Outside experts consider these questions quite reasonable and are asking them too. Doping researcher Don Catlin, founder of the UCLA Olympic lab and the man who cracked the Bay Area Laboratory Co-Operative case, doesn’t want to take a side, but he wonders why there isn’t more material on the test in peer-reviewed journals and noted that all of the scientists who support the test are employed by WADA. While the test may be sound, WADA’s secrecy is a basic violation of good science, he said.

“That’s odd to me,” Catlin said. “I don’t understand it. Scientists with a good finding are usually crawling to get published in a peer-reviewed journal so the world can see it.”

The NFL players are right to hesitate until their queries are answered, according to doping expert Charles Yesalis, professor of health policy at Penn State, who writes textbooks on anabolic steroids. “I love sport, but I’m not going to sacrifice scientific method to play cops and robbers,” Yesalis said.

One of the primary things the NFLPA is asking for and hasn’t gotten is the population study WADA used to develop the test. WADA claims to detect HGH by measuring isoform ratios in human blood: If you show a ratio beyond what WADA scientists consider your natural limit, you are considered guilty of HGH use. But natural limits can vary significantly among people. If you’re an NFL player, you don’t necessarily want to be compared with a Romanian gymnast.

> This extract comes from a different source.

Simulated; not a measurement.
{"formula": "Nb2W4Si5", "space_group": "Ibam", "property": "electric field gradients and quadrupole couplings", "method": {"name": "r²SCAN", "program": "dft", "known_error": "In our tests on 74 crystals, 83 quadrupole couplings of various elements lay typically 10% from the measured ones, and within 25% four times in five, though small ones can be far off."}, "notes": ["The gradients are for atoms at rest. Vzz is the tensor's principal value of largest size. A coupling is the size of eQVzz/h, for the isotope's tabulated quadrupole moment Q (Stone, IAEA, INDC(NDS)-0833, 2021). A site's number counts its element's sites in the structure's order.", "Spin–orbit coupling is left out, which can move the gradients at and beside W. In our tests it moved some heavy elements' by next to nothing, and Bi's in Bi₂Se₃ by over half.", "We haven't compared a gradient at W1 and W2 with measurement, so the known error doesn't cover it."], "caution": "Some of these results are doubtful; see the notes after them.", "structure": {"cell": {"a": 7.752, "b": 16.297, "c": 5.095}, "sites": [["Nb", "8j", 0.1202, 0.1426, 0], ["W", "8g", 0, 0.3081, 0.25], ["W", "8j", 0.2475, 0.4385, 0], ["Si", "4a", 0, 0, 0.25], ["Si", "8j", 0.0801, 0.5633, 0], ["Si", "8j", 0.2048, 0.788, 0]], "relaxed_in": "r²SCAN", "starting_structure": "a guess, made by putting other elements into another crystal's structure, and relaxing or resizing it with learned potentials"}, "values": {"sites": {"Nb": {"Vzz_1e21_V_per_m2": 2.26, "asymmetry": 0.34, "Vzz_axis": "at 75° to its shortest bond (to Si)", "isotope": "93Nb", "quadrupole_coupling_size_MHz": 17.5, "highest_NQR_line_MHz": 2.89}, "W1": {"Vzz_1e21_V_per_m2": -21.2, "asymmetry": 0.69}, "W2": {"Vzz_1e21_V_per_m2": -25.9, "asymmetry": 0.63}, "Si1": {"Vzz_1e21_V_per_m2": -4.04, "asymmetry": 0.7}, "Si2": {"Vzz_1e21_V_per_m2": -5.21, "asymmetry": 0.87}, "Si3": {"Vzz_1e21_V_per_m2": -3.64, "asymmetry": 0.98}}}, "ground_state": {"method": "r²SCAN", "program": "dft", "energy_above_hull_meV_per_atom": 56, "magnetic_order": "none"}, "notes_on_the_results": {"notes": ["By Löwdin's projections, Nb's d orbitals hold 4.41 electrons, and dxy + dx²−y² − (dxz + dyz)/2 − dz² is +0.03, with z along the axis of Vzz. These counts move charge from anions to cations, so they compare only between sites with like neighbours, and to about 0.03 electron. A positive imbalance makes Vzz more positive, but uneven p orbitals, which aren't counted, often outweigh it.", "At W1, W2, Si1, Si2 and Si3, a coarser mesh of k-points may change the gradient by up to a quarter, or by 0.04 × 10²¹ V/m² where it is small.", "Where the asymmetry is near 1, Vzz's sign and axis say little."]}, "run_times": {"this_property": ["r²SCAN single point with electric field gradients, 2 runs (22 atoms): 18 s (320 k-points) and 32 s (648 k-points) on 16 vCPUs (Intel Xeon).", "r²SCAN single point (22 atoms, 320 k-points): 31 s on 16 vCPUs (Intel Xeon).", "Together these used 22 vCPU-minutes."]}}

The NFLPA quotes Martin Bidlingmaier, co-founder of the HGH test, who has said that gender, age, body composition, injury history, type of sport, diet and the effects of chronic exercise could all be relevant, and the ratios should be based on “a suitable reference population.” Is WADA’s reference population suitable for 300-pound NFL players? Is it suitable for 6-foot-6 NBA players? Whom did WADA conduct its trials on? Downhill skiers? How big were they, where do they live, what were their diets, their living conditions, their habits? WADA has only provided the NFLPA with some summary info, and not the study itself.